Jane Bozarth's Show Your Work beautifully describes how we need to rethink teaching and learning. It's perhaps one of the best designed Learning & Development books published—it is well written and artfully filled with numerous examples and illustrations. When I first heard about the book I thought it would be only about showing your work to others so they can learn from you. While it does do that, it goes beyond—such as showing your work to others to receive critical feedback, or laying out your work so that you can talk about it to yourself and reflect upon it in order to gain a deeper understanding on what else needs to be done.

While the learning and development craft has become very good at instructing explicit knowledge and skills, training tacit knowledge and skills often fall short of delivering expert performance because it fails to place the learning in the context of workflow.

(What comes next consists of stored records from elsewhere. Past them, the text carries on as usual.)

Computed values

## ordered Mg₀.₅Zn₀.₅S (space group Cm), +2.4% biaxial strain parallel to (001), zero out-of-plane strain
PBEsol results
energy difference ΔE with respect to the unstrained lattice: 9.966 meV per atom
average in-plane stress (tensile positive): 3.434 GPa

## Ga₂AlN₃ (space group P6₃mc)
r2SCANh results
computed direct gap Eg,dir: 3.736 eV
observed: Ga2AlN3 (alloy, P63mc): band gap 4.09 eV (film, photoluminescence peak)

## ordered PdSe₀.₇₅S₁.₂₅ (space group R3), +1% (101̄0) biaxial strain
r2SCAN results
volume: 18.6 A^3/atom

## HfWCN (space group P3m1)
PBE results
N(E) within ~0.2 eV of EF: 0.385 states/eV per atom
average vF: 3.521 10⁵ m/s
direction-averaged Drude plasma frequency: 3.590 eV
intraband plasma frequency ωp (E ∥ ab): 4.293 eV
unscreened plasma frequency along c: 1.343 eV
ρ0λ averaged over transport directions: 15.64 10⁻¹⁶ Ω m²

## ordered Hf₀.₂₅Zr₀.₇₅O₂ (space group C2/m)
PBE results
computed bandgap energy: 3.63 eV

## NiSi (space group Pmmn)
SevenNet-l3i5 (machine-learned potential) results
remark: doubtful: it relaxed to a cell whose proportions differ from the given one's by over 8%
volume: 11.7 A^3/atom
observed: NiSi (Pnma): volume 12.10 Å³/atom (diffraction)

## SnSe (space group P4₂/mmc), fixed PtSe cell
r2SCAN results
average vF: 6.471 10⁵ m/s
C11: 84.49 GPa
C12: 175.4 GPa
C13: 212.4 GPa
C33: 312.9 GPa
C44: -72.60 GPa

## CaTiO₃ (space group R3m)
AM05 results
volume: 11.5 A^3/atom
observed: CaTiO3 (Pnma): volume 11.17 Å³/atom (diffraction)

## SnGeSi (space group Pmm2), under uniaxial strain of -1.5% in the [001] direction
PET-OMAD-S (machine-learned potential) results
volume: 25.2 A^3/atom

## BaSnS₂ (space group P2₁/c), under uniaxial strain of -1% in the [010] direction
r2SCAN results
static relative permittivity: 14.7

## PtPdAu₂ (space group P2/m)
EAM (force field) results
bulk modulus K: 191 GPa

## PdNi₂Sn (space group Fm3̄m)
LDA (VWN) results
computed bandgap energy: 0.00 eV

## Pb₂BiTaO₆ (space group R3̄)
LDA results
electron effective mass: 0.81 m_0

## TaNbO₅ (space group Pm), uniaxial strain ∥ [100]: -2.25%, transverse dimensions constant
PBEsol results
remark: doubtful
electron effective mass: 0.46 m_0

## WMo₆C₇ (space group Cm), +2% biaxial strain parallel to (100), zero out-of-plane strain
PBE results
remark: doubtful
energy difference ΔE with respect to the unstrained lattice: 20.70 meV per atom

## Cs2SBr3I3 (space group R3m)
PBE results
remark: doubtful
electron effective mass: 0.30 m_0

Thus, Show Your Work is the bridge that crosses over from the explicit to the tacit by using great examples, such as showing the steps, lessons learned, and managing exceptions that help people learn the more difficult task through a series of photos, video, posting on a blog, etc. that people can easily find and relate to.

What is interesting is how Jane's book fits into Nonaka and Takeuchi's Four Modes of Knowledge Creation (from the The Knowledge Creating Company):

  • Socialization: from tacit to tacit - Sharing experiences to create tacit knowledge, such as making a video of how you learned something.
  • Internalization: from explicit to tacit - “Learning by doing.” By following the examples in Show Your Work you can learn to create short learning experiences that can be easily followed by others.
  • Externalization: from tacit to explicit - Using explicit concepts such as metaphors, analogies, concepts, hypothesis, or models to provide the big picture.
  • Combination: from explicit to explicit - People exchange and combine knowledge through various media, such as documents and conversations.

For more on the Four Modes of Knowledge Creation, see Knowledge and The Knowledge Spiral.

I highly recommend putting Jane Bozarth's Show Your Work on your reading list.